### Reading text:
......
[SOLVED] etcd v2: etcd-server is healthy but etcd-events is not joining ("cluster ID mismatch" and "unmatched member while checking PeerURLs" errors)

I have a legacy Kubernetes cluster running etcd v2 with 3 masters (etcd-a, etcd-b, etcd-c). We attempted an upgrade to etcd v3 but this broken the first master (etcd-a) and it was no longer able to join the cluster. After some time I was able to restore it:

removed etcd-a from etcd cluster with etcdctl member rm
added a new etcd-a1 with a clean state and added to the cluster etcdctl member add
started kubelet with ETCD_INITIAL_CLUSTER_STATE set to existing, then started protokube. At this point the master is able to join the cluster.
......
### Prompt:
In one to three sentences, please explain why the first master could no longer join the cluster, according to the etcd v2 text above.

### Data extracts:
......
DFT results

[DFT (r2SCAN)] Sc2Hf2Zr5 (C2/m): DOS at the Fermi level (SOC included) = 1.37 per eV per atom, binding energy per atom relative to free atoms (SOC included) = 5.27 eV atom⁻¹
[r²SCAN+rVV10] CsLiPbCl₄ (P2₁/m, #11): electric field gradient Vzz at Cs = -5.33 ×10²¹ V/m², electric field gradient asymmetry η at the cesium nucleus = 0.83, abs(CQ) for Cs = 0.442 MHz, max. NQR freq. (Cs) = 0.088 MHz, electric field gradient Vzz at Li = -0.047 ×10²¹ V/m², electric field gradient asymmetry η at the lithium nucleus = 0.49
[r²SCAN+rVV10 shifted to the HSE06 gap] barium diselenide (BaSe₂) (I4₁/amd, #141): long-wavelength refractive index = 2.45, ε∞ = 6.00, refractive index n (λ = 589 nm) = 2.83, double refraction at long wavelengths = 0.556, Δn(589 nm) = 0.600, direct absorption edge (α = 1 μm⁻¹) = 2.11 eV
[r²SCAN+rVV10] Tb₆RhBr₁₀ (P1̄, #2): mean Bader atomic volume of terbium = 18.0 Å3, mean Bader atomic volume of rhodium = 33.7 Å3, mean Bader atomic volume of bromine = 37.8 Å3
[r²SCAN+rVV10 shifted to the HSE06 gap] C10H6I2 (Cc): long-wavelength refractive index = 2.11, ε∞ = 4.47, refractive index n (λ = 589 nm) = 2.40, double refraction at long wavelengths = 0.458, Δn(589 nm) = 0.583, direct absorption edge (α = 1 μm⁻¹) = 2.12 eV
[DFT (r2SCAN)] LaMgCoGe₂ (I4̄m2, #119): ωp = 1.71 eV, r.m.s. Fermi speed = 2.52 ×10⁵ m/s, ρ·λ = 50.9 ×10⁻¹⁶ Ω m², lowest free-carrier plasma energy = 1.70 eV, maximum Drude plasma frequency = 1.71 eV, resistivity–mean free path product along the best axis = 50.0 ×10⁻¹⁶ Ω m²
[r²SCAN+rVV10] RbMnUS₃ (Cmcm, #63): average Rb Bader charge = 0.83 e, average Mn Bader charge = 1.01 e, average U Bader charge = 1.94 e, average S Bader charge = -1.26 e
[DFT (r2SCAN)] CaNi4SbAs2 (P4/mmm): ε1 at 633 nm = -1.4, imaginary permittivity ε″ at 633 nm = 12
[hybrid DFT (HSE06)] FeP₄O₁₂ (P2₁, #4): computed Eg^dir = 1.42 eV
[DFT (r2SCAN)] V5Mo4Ni (P4/mmm): stiffness matrix element C11 = 378 GPa, stiffness matrix element C12 = 160 GPa, stiffness matrix element C13 = 146 GPa, stiffness matrix element C33 = 366 GPa, stiffness matrix element C44 = 44.2 GPa, stiffness matrix element C66 = 54.3 GPa
[DFT (r2SCAN)] NiAl2Si (P-3m1): mean Bader atomic volume of nickel = 21.4 Å3, mean Bader atomic volume of aluminum = 7.7 Å3, mean Bader atomic volume of silicon = 23.6 Å3
[r²SCAN+rVV10] HgP2 (P-3m1): incompressibility = 34 GPa
[r²SCAN+U] CsFeMoF₆ (Imma, #74): local magnetic moment on Mo = 1.73 μ_B
[r²SCAN+rVV10] C₇H₃N₄I (P2₁, #4): hole effective mass at 2° from the normal to the ab plane = 1.4 mₑ, b-axis hole mass mh,b = 3.5 mₑ, hole band mass in a direction inclined at 2° to [100] = 3.8 mₑ
[DFT (r2SCAN)] NaAg₂GaF₆ (P2₁/c, #14): mean Bader atomic volume of sodium = 7.5 Å3, mean Bader atomic volume of silver = 18.8 Å3, mean Bader atomic volume of gallium = 6.4 Å3, mean Bader atomic volume of fluorine = 12.9 Å3
[DFT (r2SCAN)] W₃P (I4̄2m, #121): intensity reflection coefficient at 450 nm = 58 %, intensity reflection coefficient at 550 nm = 57 %, intensity reflection coefficient at 633 nm = 62 %, intensity reflection coefficient at 650 nm = 63 %
[r²SCAN with spin–orbit coupling] Tl₂Ag₂CdF₆ (C2/m, #12): spin splitting of the valence band = 0.00 meV, valence-band linear Rashba/Dresselhaus spin-splitting coefficient = 0.00 eV Å, SOC-induced conduction-band spin splitting = 0.00 meV, spin-splitting parameter α of the conduction band = 0.00 eV Å
[r²SCAN+rVV10] LiAl2(OH)6Br (P63/mcm): O–H nearest-neighbor distance = 0.97 angstrom, Al–O nearest-neighbor distance = 1.89 angstrom, Li–O nearest-neighbor distance = 2.09 angstrom, H–Br nearest-neighbor distance = 2.43 angstrom
[DFT (r2SCAN)] RhPd₆Ag (P4/mmm, #123): mean Bader atomic volume of rhodium = 14.8 Å3, mean Bader atomic volume of palladium = 15.2 Å3, mean Bader atomic volume of silver = 15.0 Å3
[DFT (r2SCAN)] Ca₃Ga₂P₄ (Pnnm, #58): volume per atom = 22.1 Å³/atom
[r²SCAN+U+rVV10] Rb₂NiCl₇ (C2/c, #15): dNN(Cl–Cl) = 2.06 angstrom, Ni–Cl nearest-neighbor distance = 2.20 angstrom, Rb–Cl nearest-neighbor distance = 3.27 angstrom
[DFT (r2SCAN)] caesium dodecaborate (Cs₂B₁₂H₁₂) (Fm3̄, #202): electron DOS effective mass = 0.56 mₑ, conduction-band effective DOS at 300 K = 1.1e+19 cm^-3, ΔE to next CB = 1.24 eV, effective mass (holes) = 45 mₑ, hole DOS effective mass = 50 mₑ, effective density of states at the valence band edge at 300 K = 8.8e+21 cm^-3
[DFT (r2SCAN)] Ca₂Tl₂N (P3̄m1, #164): electron occupation of the 6s subshell per thallium atom = 1.6, Tl 6s-band center vs. EF (occupied states) = -5.75 eV, electron occupation of the 6p subshell per thallium atom = 1.8, Tl 6p-band center vs. EF (occupied states) = -2.16 eV, electron occupation of the 2p subshell per nitrogen atom = 4.9, N 2p-band center vs. EF (occupied states) = -1.47 eV
[r²SCAN+U] CdMoSbO6 (P42nm): total magnetic moment per atom = 0.00 μ_B/atom
[DFT (r2SCAN)] Zr₂Rh₂Cu₂InAl (P4̄m2, #115): unscreened free-carrier plasma energy ħω_p = 3.85 eV, lowest plasmon frequency = 14.38 eV, solar absorptance of an opaque sample = 48 %, visible light transmittance of a 10 nm film = 27 %, spectral width of the hyperbolic regime = 0.00 eV, average imaginary part of the interband relative permittivity (800–2500 nm) = 24
[DFT (r2SCAN)] CaAg₂Au₄Ge (R3̄m, #166): electron occupation of the 4d subshell per silver atom = 9.9, Ag 4d-band center vs. EF (occupied states) = -4.80 eV, electron occupation of the 5d subshell per gold atom = 9.8, Au 5d-band center vs. EF (occupied states) = -4.65 eV, electron occupation of the 4s subshell per germanium atom = 1.8, Ge 4s-band center vs. EF (occupied states) = -8.32 eV
[DFT (r2SCAN)] LaCuMg2Se4 (Cmcm): incompressibility = 67 GPa
[DFT (r2SCAN)] BaCa₂Mg₂Ga₂ (R3̄m, #166): 400–700 nm absorption cross section per volume of a sphere in water in the small-particle limit = 18 μm²/μm³, 700–1350 nm absorption cross section per volume of a sphere in water in the small-particle limit = 5.4 μm²/μm³
[DFT (r2SCAN)] zinc metavanadate (ZnV₂O₆) (C2/c, #15): electric field gradient Vzz at Zn = 0.46 ×10²¹ V/m², electric field gradient asymmetry η at the zinc nucleus = 0.76, abs(CQ) for Zn = 1.35 MHz, max. NQR freq. (Zn) = 0.372 MHz, electric field gradient Vzz at V = 4.42 ×10²¹ V/m², electric field gradient asymmetry η at the vanadium nucleus = 0.72
[DFT (r2SCAN)] LiY₂Ti₂O₅S₂ (Immm, #71): intensity reflection coefficient at 450 nm = 19 %, intensity reflection coefficient at 550 nm = 16 %, intensity reflection coefficient at 633 nm = 13 %, intensity reflection coefficient at 650 nm = 13 %
[r²SCAN+rVV10] copper indium ditelluride (CuInTe₂) (R3m, #160): CIE L* = 63, color coordinate a* = 0.00, b* = -5, chroma (C*ab) = 5
[DFT (r2SCAN)] Pr4Si2O7Se3 (I41/amd): effective mass of conduction electrons within the a–b plane = 2.8 mₑ, electron m* (∥ c) = 0.97 mₑ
......
### Result for this task:
The cluster was a legacy Kubernetes cluster running etcd v2 with 3 masters, and an upgrade to etcd v3 was attempted. That attempt broke the first master (etcd-a), so it was no longer able to join the cluster.